• [TASK STATEMENT]
Pull each line with the string "distance" from the entries.

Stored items
· · ·

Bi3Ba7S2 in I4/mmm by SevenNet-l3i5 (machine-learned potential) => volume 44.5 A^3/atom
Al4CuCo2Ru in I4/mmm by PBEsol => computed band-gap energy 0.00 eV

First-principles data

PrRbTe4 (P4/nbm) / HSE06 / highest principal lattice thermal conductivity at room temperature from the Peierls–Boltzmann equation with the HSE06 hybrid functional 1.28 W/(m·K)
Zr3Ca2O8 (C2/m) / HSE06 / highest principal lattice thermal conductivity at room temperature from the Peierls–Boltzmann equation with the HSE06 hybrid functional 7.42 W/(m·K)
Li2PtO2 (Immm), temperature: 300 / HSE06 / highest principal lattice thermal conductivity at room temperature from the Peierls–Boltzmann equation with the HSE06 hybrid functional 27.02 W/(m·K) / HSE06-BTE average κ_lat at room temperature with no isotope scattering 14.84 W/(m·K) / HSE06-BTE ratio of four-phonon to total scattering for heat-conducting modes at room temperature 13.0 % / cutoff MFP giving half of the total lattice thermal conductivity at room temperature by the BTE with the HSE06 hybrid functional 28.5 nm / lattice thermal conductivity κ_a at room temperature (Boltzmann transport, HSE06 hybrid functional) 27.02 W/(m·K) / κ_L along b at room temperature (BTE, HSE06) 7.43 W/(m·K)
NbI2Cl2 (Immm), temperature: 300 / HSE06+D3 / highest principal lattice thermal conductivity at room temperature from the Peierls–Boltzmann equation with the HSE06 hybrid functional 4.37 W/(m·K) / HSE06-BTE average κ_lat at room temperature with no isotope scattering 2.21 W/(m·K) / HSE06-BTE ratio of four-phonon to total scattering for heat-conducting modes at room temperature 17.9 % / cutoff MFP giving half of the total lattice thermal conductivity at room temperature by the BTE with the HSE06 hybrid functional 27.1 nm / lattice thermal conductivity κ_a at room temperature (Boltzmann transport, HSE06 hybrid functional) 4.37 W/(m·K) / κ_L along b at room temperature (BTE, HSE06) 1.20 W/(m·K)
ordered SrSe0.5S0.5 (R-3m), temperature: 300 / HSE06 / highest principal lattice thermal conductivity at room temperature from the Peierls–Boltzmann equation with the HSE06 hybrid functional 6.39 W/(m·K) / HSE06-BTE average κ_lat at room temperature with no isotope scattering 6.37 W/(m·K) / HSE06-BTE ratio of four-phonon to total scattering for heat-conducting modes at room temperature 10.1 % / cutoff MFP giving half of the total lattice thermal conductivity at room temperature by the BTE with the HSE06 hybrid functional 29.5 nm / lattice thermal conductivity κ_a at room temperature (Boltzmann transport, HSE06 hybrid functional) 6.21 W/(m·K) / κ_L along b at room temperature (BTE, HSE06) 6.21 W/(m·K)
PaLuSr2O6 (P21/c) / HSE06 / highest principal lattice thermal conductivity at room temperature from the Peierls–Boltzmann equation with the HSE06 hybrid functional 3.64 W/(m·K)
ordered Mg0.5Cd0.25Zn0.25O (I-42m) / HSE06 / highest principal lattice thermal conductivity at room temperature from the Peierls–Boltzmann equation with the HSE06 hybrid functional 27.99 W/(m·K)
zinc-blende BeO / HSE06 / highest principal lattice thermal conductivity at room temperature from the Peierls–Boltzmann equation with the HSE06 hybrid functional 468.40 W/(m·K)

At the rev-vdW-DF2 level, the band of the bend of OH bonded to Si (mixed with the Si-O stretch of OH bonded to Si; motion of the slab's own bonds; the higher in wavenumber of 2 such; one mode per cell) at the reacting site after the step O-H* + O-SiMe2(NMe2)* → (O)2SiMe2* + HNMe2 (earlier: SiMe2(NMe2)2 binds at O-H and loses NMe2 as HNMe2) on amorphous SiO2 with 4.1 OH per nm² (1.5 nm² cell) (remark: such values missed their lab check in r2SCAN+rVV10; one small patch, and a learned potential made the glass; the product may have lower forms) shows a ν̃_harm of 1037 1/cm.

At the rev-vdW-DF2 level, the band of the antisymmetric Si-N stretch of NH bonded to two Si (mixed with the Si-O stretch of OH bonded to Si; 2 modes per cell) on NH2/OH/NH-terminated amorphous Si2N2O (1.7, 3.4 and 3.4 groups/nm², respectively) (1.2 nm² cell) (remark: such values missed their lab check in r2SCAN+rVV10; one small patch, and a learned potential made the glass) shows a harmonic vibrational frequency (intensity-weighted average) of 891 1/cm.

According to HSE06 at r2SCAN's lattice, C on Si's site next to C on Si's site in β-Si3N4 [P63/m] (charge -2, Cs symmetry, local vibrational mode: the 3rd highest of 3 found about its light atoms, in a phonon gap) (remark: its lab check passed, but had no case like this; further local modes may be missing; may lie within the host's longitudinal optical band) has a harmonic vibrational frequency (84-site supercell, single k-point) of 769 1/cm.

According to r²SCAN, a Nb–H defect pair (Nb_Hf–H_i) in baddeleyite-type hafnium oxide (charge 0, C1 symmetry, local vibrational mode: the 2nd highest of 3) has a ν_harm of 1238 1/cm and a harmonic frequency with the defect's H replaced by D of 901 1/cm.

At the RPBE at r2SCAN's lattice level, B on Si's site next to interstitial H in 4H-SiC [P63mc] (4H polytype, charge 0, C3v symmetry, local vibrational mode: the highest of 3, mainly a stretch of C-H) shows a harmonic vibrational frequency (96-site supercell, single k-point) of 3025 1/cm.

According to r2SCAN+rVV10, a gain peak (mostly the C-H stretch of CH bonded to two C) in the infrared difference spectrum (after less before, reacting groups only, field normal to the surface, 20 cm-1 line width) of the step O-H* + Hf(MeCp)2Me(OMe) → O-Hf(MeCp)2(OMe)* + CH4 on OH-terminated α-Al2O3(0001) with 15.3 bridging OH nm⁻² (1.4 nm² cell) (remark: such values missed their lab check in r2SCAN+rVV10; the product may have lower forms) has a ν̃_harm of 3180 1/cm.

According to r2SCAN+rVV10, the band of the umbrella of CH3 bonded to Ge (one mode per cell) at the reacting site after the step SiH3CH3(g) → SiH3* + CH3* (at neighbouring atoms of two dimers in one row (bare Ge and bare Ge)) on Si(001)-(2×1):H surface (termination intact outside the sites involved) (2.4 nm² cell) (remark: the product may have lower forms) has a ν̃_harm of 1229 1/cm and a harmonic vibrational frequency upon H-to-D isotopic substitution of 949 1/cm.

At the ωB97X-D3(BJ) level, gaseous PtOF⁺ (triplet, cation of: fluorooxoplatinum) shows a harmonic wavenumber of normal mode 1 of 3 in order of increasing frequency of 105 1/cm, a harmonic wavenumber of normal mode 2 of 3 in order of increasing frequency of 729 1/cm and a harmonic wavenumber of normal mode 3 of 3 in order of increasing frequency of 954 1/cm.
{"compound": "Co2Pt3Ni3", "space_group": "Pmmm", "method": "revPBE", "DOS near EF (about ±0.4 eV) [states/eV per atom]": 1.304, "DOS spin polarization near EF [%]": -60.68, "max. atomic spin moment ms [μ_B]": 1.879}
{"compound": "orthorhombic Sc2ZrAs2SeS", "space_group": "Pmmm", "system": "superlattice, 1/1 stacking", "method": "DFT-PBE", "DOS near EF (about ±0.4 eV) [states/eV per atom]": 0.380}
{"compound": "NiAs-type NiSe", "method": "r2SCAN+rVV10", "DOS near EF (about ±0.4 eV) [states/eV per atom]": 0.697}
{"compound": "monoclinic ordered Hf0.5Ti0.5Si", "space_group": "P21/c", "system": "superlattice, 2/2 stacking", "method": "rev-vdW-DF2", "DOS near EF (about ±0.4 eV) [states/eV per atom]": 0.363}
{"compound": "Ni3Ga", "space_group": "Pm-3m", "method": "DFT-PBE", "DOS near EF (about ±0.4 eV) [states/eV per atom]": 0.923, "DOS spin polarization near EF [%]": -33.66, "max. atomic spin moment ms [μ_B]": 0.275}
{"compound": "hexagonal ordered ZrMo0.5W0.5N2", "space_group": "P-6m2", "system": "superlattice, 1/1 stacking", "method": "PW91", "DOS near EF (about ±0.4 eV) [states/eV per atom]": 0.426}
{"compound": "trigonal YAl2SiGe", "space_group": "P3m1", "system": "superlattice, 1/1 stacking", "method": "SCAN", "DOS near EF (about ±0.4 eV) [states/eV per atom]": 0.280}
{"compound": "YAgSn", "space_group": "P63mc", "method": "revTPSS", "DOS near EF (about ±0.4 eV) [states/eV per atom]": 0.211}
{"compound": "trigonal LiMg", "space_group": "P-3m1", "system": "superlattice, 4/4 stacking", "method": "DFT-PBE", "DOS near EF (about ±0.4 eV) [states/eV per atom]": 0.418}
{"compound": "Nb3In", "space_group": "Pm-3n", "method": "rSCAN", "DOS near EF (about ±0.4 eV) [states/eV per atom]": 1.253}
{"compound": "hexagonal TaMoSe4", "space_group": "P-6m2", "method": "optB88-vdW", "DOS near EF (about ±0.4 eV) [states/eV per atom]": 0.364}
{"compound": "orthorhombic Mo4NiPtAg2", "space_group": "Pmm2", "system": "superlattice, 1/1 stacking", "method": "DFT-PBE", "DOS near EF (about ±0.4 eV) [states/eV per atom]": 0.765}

· · ·

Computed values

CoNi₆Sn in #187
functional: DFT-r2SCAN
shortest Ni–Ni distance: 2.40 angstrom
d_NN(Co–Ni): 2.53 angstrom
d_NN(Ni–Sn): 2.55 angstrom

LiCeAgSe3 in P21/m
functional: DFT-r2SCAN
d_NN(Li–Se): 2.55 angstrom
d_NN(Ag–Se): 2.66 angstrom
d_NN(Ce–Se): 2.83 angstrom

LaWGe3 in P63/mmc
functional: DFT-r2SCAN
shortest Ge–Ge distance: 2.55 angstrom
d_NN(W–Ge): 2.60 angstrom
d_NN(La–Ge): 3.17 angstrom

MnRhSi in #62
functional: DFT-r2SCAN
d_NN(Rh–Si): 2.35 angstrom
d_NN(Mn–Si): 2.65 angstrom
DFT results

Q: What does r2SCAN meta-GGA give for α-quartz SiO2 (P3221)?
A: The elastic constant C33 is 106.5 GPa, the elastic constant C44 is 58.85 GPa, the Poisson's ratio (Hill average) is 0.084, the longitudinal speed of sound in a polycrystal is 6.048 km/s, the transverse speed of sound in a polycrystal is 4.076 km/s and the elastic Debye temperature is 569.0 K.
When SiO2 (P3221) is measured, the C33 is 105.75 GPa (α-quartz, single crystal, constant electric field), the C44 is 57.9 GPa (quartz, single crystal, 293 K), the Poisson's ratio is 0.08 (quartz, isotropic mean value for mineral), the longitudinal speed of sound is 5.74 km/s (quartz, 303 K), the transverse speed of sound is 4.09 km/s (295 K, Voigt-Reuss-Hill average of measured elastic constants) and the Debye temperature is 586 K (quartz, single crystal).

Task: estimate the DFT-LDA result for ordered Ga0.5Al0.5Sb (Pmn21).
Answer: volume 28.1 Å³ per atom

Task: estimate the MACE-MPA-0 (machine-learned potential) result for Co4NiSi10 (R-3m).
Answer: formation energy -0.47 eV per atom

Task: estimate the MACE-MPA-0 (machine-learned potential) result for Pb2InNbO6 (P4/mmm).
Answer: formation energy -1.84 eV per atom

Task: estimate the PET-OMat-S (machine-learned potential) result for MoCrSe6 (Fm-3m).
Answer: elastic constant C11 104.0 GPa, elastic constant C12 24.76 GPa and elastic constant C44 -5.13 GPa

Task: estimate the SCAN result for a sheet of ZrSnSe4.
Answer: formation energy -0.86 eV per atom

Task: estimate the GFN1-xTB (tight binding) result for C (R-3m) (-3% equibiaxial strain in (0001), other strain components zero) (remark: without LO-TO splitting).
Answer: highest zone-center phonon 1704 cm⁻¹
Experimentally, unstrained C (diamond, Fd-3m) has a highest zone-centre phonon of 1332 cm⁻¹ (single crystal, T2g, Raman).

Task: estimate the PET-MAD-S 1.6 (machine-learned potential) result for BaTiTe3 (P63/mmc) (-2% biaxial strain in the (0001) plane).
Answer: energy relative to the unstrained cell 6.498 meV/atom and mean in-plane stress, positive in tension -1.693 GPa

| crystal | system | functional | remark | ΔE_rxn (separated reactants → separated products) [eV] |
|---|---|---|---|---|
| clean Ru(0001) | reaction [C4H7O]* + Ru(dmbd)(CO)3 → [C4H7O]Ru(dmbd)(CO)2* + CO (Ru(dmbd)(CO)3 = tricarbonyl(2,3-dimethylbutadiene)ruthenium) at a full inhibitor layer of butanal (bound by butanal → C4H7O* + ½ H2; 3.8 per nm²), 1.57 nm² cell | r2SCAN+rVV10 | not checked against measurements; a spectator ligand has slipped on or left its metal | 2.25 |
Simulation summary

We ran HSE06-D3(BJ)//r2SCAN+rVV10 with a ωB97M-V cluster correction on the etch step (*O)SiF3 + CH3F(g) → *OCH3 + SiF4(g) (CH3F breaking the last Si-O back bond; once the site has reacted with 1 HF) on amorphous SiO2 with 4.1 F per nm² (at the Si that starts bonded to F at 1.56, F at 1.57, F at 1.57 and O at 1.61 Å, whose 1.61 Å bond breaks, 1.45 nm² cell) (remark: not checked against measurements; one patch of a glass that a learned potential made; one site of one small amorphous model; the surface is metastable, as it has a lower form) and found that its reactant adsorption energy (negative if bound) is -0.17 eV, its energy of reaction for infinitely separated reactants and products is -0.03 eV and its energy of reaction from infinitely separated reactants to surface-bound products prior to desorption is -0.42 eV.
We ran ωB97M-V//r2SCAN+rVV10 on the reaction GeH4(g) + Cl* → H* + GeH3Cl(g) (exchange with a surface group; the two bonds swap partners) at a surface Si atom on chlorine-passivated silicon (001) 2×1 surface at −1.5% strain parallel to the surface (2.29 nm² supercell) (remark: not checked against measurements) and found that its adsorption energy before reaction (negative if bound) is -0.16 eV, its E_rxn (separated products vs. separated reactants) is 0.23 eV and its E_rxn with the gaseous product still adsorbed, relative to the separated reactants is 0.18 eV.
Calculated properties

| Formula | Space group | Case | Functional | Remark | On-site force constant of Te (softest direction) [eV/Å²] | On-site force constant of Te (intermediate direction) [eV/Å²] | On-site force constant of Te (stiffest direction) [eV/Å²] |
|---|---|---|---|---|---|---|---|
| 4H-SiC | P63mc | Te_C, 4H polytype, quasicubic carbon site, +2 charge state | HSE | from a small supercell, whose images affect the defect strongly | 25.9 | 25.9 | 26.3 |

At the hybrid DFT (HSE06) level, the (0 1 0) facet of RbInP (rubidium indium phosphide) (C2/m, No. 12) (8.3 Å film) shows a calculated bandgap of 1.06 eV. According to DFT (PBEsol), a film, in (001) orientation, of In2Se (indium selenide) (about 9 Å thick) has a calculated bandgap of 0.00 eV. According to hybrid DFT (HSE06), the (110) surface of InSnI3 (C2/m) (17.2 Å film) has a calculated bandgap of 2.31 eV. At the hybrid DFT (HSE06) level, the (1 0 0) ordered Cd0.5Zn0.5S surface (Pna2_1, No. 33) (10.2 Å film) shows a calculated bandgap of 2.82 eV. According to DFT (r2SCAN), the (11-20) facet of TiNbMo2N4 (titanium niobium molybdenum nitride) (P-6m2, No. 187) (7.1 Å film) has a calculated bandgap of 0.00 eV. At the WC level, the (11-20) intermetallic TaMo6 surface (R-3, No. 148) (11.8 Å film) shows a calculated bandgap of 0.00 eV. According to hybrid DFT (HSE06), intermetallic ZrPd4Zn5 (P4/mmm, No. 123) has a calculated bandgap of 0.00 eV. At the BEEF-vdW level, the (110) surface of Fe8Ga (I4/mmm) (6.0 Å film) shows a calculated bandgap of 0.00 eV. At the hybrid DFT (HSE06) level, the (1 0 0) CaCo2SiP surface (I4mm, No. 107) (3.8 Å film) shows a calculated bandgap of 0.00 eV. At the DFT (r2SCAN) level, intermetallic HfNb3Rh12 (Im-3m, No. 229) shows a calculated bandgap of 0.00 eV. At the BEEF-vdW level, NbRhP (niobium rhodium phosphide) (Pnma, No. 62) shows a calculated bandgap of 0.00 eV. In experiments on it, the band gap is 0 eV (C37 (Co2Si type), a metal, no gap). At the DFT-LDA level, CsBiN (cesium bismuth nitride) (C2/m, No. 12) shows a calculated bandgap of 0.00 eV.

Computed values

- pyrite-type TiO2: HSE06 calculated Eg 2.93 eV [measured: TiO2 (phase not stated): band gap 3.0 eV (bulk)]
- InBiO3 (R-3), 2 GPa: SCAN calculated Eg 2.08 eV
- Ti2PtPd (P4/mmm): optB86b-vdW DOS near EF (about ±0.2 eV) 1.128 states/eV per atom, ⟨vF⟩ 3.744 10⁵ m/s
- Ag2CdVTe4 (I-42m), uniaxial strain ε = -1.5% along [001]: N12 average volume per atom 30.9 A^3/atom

· · ·

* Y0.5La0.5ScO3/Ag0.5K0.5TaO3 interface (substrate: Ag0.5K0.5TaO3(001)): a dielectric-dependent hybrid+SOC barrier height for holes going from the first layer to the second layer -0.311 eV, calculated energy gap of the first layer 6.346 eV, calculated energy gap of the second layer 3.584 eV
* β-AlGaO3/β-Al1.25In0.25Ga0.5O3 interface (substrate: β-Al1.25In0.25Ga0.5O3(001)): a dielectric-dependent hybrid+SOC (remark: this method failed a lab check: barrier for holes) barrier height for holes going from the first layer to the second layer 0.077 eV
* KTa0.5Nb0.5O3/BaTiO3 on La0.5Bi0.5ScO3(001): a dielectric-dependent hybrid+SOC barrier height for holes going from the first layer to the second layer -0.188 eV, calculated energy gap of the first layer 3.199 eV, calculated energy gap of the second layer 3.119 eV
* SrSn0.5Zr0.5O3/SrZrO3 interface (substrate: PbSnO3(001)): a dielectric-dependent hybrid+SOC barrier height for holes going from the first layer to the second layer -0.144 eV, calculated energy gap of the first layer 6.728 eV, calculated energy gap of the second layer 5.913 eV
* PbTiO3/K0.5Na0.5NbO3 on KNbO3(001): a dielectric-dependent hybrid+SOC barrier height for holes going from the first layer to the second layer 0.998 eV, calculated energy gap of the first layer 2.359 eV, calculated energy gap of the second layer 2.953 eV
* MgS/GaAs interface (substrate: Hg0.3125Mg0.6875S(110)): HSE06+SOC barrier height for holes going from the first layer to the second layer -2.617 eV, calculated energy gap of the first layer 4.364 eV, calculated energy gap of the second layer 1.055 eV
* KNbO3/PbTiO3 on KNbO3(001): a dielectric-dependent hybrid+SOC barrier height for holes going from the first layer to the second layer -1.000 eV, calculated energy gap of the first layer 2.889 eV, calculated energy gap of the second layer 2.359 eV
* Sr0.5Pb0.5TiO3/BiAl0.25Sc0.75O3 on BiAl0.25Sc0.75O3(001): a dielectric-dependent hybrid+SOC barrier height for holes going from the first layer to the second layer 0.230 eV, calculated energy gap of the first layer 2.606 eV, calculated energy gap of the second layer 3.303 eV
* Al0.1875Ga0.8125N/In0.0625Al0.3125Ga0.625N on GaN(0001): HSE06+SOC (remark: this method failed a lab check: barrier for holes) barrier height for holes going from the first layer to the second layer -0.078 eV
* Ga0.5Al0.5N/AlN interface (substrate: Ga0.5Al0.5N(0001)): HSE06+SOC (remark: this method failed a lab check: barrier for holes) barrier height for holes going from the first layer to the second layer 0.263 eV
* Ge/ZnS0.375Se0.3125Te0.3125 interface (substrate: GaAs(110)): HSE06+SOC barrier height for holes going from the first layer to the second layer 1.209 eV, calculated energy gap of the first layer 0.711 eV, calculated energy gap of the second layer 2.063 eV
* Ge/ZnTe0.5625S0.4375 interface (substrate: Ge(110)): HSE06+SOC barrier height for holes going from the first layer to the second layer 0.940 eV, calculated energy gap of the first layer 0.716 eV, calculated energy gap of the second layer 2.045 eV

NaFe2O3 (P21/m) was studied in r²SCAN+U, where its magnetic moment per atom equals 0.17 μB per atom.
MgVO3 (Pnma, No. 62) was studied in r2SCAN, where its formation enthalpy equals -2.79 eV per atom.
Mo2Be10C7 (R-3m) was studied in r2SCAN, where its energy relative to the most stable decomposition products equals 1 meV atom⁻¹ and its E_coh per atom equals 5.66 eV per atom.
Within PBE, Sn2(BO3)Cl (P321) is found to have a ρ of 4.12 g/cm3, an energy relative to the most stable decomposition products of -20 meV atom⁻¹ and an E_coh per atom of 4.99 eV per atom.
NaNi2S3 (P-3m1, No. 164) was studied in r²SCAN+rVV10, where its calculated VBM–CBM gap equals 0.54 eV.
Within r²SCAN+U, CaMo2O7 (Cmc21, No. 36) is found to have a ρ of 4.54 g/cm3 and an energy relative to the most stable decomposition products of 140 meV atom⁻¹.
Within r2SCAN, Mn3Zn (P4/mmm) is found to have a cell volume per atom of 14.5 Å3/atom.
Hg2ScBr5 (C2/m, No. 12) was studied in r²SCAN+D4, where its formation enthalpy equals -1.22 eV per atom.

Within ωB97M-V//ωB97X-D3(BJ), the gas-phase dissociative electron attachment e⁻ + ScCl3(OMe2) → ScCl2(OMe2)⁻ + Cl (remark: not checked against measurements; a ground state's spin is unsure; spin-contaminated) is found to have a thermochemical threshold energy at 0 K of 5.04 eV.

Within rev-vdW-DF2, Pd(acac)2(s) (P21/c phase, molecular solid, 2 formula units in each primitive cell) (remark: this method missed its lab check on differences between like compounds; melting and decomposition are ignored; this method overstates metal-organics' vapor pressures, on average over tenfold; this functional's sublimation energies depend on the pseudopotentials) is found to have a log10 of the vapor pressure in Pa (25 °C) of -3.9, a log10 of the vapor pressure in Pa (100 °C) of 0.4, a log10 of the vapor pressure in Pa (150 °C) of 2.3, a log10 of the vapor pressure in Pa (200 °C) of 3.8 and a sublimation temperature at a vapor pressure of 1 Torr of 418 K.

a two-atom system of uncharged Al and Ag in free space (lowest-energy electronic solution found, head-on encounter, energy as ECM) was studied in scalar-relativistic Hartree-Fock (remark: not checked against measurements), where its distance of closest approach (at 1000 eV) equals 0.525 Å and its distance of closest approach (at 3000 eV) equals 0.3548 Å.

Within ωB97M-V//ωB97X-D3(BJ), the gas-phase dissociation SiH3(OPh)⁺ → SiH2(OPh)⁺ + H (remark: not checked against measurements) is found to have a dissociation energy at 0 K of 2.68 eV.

· · ·

• [ANSWER SPACE]
shortest Ni–Ni distance: 2.40 angstrom
shortest Ge–Ge distance: 2.55 angstrom
a two-atom system of uncharged Al and Ag in free space (lowest-energy electronic solution found, head-on encounter, energy as ECM) was studied in scalar-relativistic Hartree-Fock (remark: not checked against measurements), where its distance of closest approach (at 1000 eV) equals 0.525 Å and its distance of closest approach (at 3000 eV) equals 0.3548 Å.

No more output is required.